In an update posted on 22 April, the UN Office for the Coordination of Humanitarian Affairs noted that over 50,000 people – the majority of whom are women, children and the elderly – have been displaced due to clashes in disputed areas of Ethiopia’s Tigray region. The fighting occurred in and around Alamata Town, including Raya Alamata, Zata and Ofla woreda’s, which is territory claimed by both Tigray and the neighboring Amhara region. During the two-year war in Tigray, Amhara regional forces occupied and remained in control of the area. Despite the Cessation of Hostilities Agreement (CoHA) signed by the federal government and the Tigrayan People’s Liberation Front in November 2022, the administration of this disputed territory, and others in Western Tigray, has yet to be decided.
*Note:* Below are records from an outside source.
First-principles data

compound	space group	measured	method	remark	result
Ca3BSbO3	P6_3/mmc, no. 194	-	SCAN+rVV10	-	direction-averaged hole mass m_h (harmonic mean) 0.650 m_e
CsRbPdH4 (cesium rubidium palladium hydride)	P-4n2, no. 118	-	r²SCAN	doubtful	direction-averaged hole mass m_h (harmonic mean) 8.813 m_e
MgLa2SiO6	C2/m, no. 12	-	r²SCAN	-	direction-averaged hole mass m_h (harmonic mean) 1.718 m_e
SnSb4Te7	P-3m1, no. 164	-	r2SCAN+rVV10	doubtful: the gap is so narrow that the bands may be inverted	direction-averaged hole mass m_h (harmonic mean) 0.069 m_e
MgAl2GeN4	Pm, no. 6	-	r²SCAN	-	direction-averaged hole mass m_h (harmonic mean) 1.166 m_e
Sc3InO4Cl2Br2	Fmm2	-	SCAN+rVV10	doubtful	direction-averaged hole mass m_h (harmonic mean) 1.641 m_e
Ra4SbP3H4	R3m	-	r2SCAN+rVV10	-	direction-averaged hole mass m_h (harmonic mean) 0.322 m_e
LuAlB2O6	R-3	-	r2SCAN+D3(BJ)-ATM	doubtful	direction-averaged hole mass m_h (harmonic mean) 2.289 m_e
Na2TiWN4 (sodium titanium tungsten nitride)	I-4, no. 82	-	r²SCAN	doubtful	direction-averaged hole mass m_h (harmonic mean) 1.599 m_e
Cu3VSSe3	R3m	-	r²SCAN	-	direction-averaged hole mass m_h (harmonic mean) 0.597 m_e
Cs2CaMgAs2	P-4m2	-	PBEsol	doubtful	direction-averaged hole mass m_h (harmonic mean) 1.635 m_e
SrAl4S7	C2/c	-	PBEsol	doubtful	direction-averaged hole mass m_h (harmonic mean) 0.938 m_e
BaMg2SbBi	P3m1, no. 156	-	MS-B86bl	-	direction-averaged hole mass m_h (harmonic mean) 0.187 m_e
Cs3LaLu2S6 (cesium lanthanum lutetium sulfide)	Cm, no. 8	-	GAM	doubtful	direction-averaged hole mass m_h (harmonic mean) 0.864 m_e
Mg2CdZnSe4	R3m	-	PBEsol	doubtful: the gap is so narrow that the bands may be inverted	direction-averaged hole mass m_h (harmonic mean) 0.545 m_e
Li4HF3	Pm-3m, no. 221	-	r2SCAN+D4	-	direction-averaged hole mass m_h (harmonic mean) 2.096 m_e
MgZnGa4O8	F-43m	-	r²SCAN	doubtful	direction-averaged hole mass m_h (harmonic mean) 2.424 m_e
Sr2CaMgO4 (strontium calcium magnesium oxide)	I-4m2, no. 119	-	LDA	-	direction-averaged hole mass m_h (harmonic mean) 1.068 m_e
ordered AlP0.4Sb0.4As0.2	P1, no. 1	-	r²SCAN	-	direction-averaged hole mass m_h (harmonic mean) 0.348 m_e; maximum phonon frequency at Γ (simulation cell) 411.4 1/cm; excess enthalpy over a mechanical mixture of C2 Al5P2As3 and C2 Al5P2Sb3 9.715 meV per atom
K4AgCl5 (potassium silver chloride)	R-3m, no. 166	-	r²SCAN	-	direction-averaged hole mass m_h (harmonic mean) 2.488 m_e
NaSr2InI5Br	P1, no. 1	-	PBEsol	-	direction-averaged hole mass m_h (harmonic mean) 3.536 m_e; VRH shear modulus G 4.15 GPa; Hill Young's modulus E_H 11.47 GPa; maximum phonon frequency at Γ (simulation cell) 143.0 1/cm; excess enthalpy over a mechanical mixture of R3 NaSr2InBr6 and R3 NaSr2InI6 0.863 meV per atom; ν (Hill average) 0.381
Hg4CdS5	I-4m2	-	MN15-L	-	direction-averaged hole mass m_h (harmonic mean) 0.120 m_e
LaPO4	I41/a	LaPO4 (monazite, P21/c): shear modulus 53 GPa, Young's modulus 133 GPa	PBEsol	-	direction-averaged hole mass m_h (harmonic mean) 2.660 m_e; VRH shear modulus G 43.82 GPa; Hill Young's modulus E_H 119.7 GPa; single-crystal elastic constant C11 227.0 GPa; single-crystal elastic constant C12 119.8 GPa; single-crystal elastic constant C13 110.2 GPa
HfSn2GeO8	Pmmm, no. 47	-	r2SCAN+rVV10	-	direction-averaged hole mass m_h (harmonic mean) 1.780 m_e
Rb2H2Te	C2/c	-	r²SCAN	doubtful	direction-averaged hole mass m_h (harmonic mean) 3.196 m_e
ordered In1.5Al0.5S3	Cm, no. 8	-	r2SCAN+D4	-	direction-averaged hole mass m_h (harmonic mean) 0.881 m_e
In2GaAlSb3P	Cm	-	r2SCAN+D3(BJ)	doubtful: the gap is so narrow that the bands may be inverted	direction-averaged hole mass m_h (harmonic mean) 0.091 m_e
Sr4CaO5	I4/m	-	r²SCAN	-	direction-averaged hole mass m_h (harmonic mean) 0.906 m_e
CaCd3F4Cl4	Pm, no. 6	-	rVV10	doubtful	direction-averaged hole mass m_h (harmonic mean) 1.881 m_e
InGeSbI6	P312, no. 149	-	r2SCAN+SOC	-	direction-averaged hole mass m_h (harmonic mean) 0.294 m_e
LiTiNO	Pmmn, no. 59	-	SCAN	doubtful	direction-averaged hole mass m_h (harmonic mean) 0.363 m_e
K2CdThS4 (potassium cadmium thorium sulfide)	P2/m, no. 10	-	PBEsol	-	direction-averaged hole mass m_h (harmonic mean) 0.775 m_e; VRH shear modulus G 19.20 GPa; Hill Young's modulus E_H 50.03 GPa; maximum phonon frequency at Γ (simulation cell) 292.6 1/cm; ν (Hill average) 0.303; longitudinal wave velocity of the polycrystalline aggregate 3.910 km s⁻¹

The fighting has sparked alarm among the international community. On 25 April the Chairperson of the African Union Commission, Moussa Faki Mahamat, released a statement calling on “both sides to urgently halt hostilities and ensure the safety of civilians to end the renewed displacement of the local population.” Chairperson Mahamat further called “for the commencement of the political dialogue, which is the most viable means to respond to the issues of contested areas, as stipulated in the CoHA.”

During the war in northern Ethiopia, all parties to the conflict perpetrated widespread violations of international humanitarian and human rights law, including the commission of war crimes and crimes against humanity. Several UN bodies and international human rights groups documented indiscriminate bombings, ethnic-based killings, sexual violence, forced displacement and the systematic destruction of food, water and health infrastructure, among other crimes, while Amnesty International and Human Rights Watch found evidence of the ethnic cleansing of Tigrayans from Western Tigray.

Meanwhile, violence has escalated elsewhere across the country since the CoHA, including in Amhara and Oromia regions. Civilians along the border areas between Tigray and Eritrea continue to endure abuses at the hands of occupying Eritrean Defense Forces – who were allied with the federal government during the conflict – while long-standing drivers of intermittent inter-communal conflict have recently flared.

The complete, good-faith implementation of the CoHA is critical to defuse renewed tensions and prevent vulnerable civilians from the risk of further atrocities. The international community must continue to pressure the federal government and all parties to Ethiopia’s myriad conflicts to commit to dialogue. Ethiopia expert at the Global Centre for the Responsibility to Protect, Sarah Hunter, said, “Last month’s approval by the Council of Ministers on the long-awaited transitional justice policy is a significant milestone, but the government has yet to prove itself on implementation. Accountability, including through community-based, victim-centric reconciliation and reparation processes, is essential for both lasting peace and to ensure victims receive the closure they deserve.”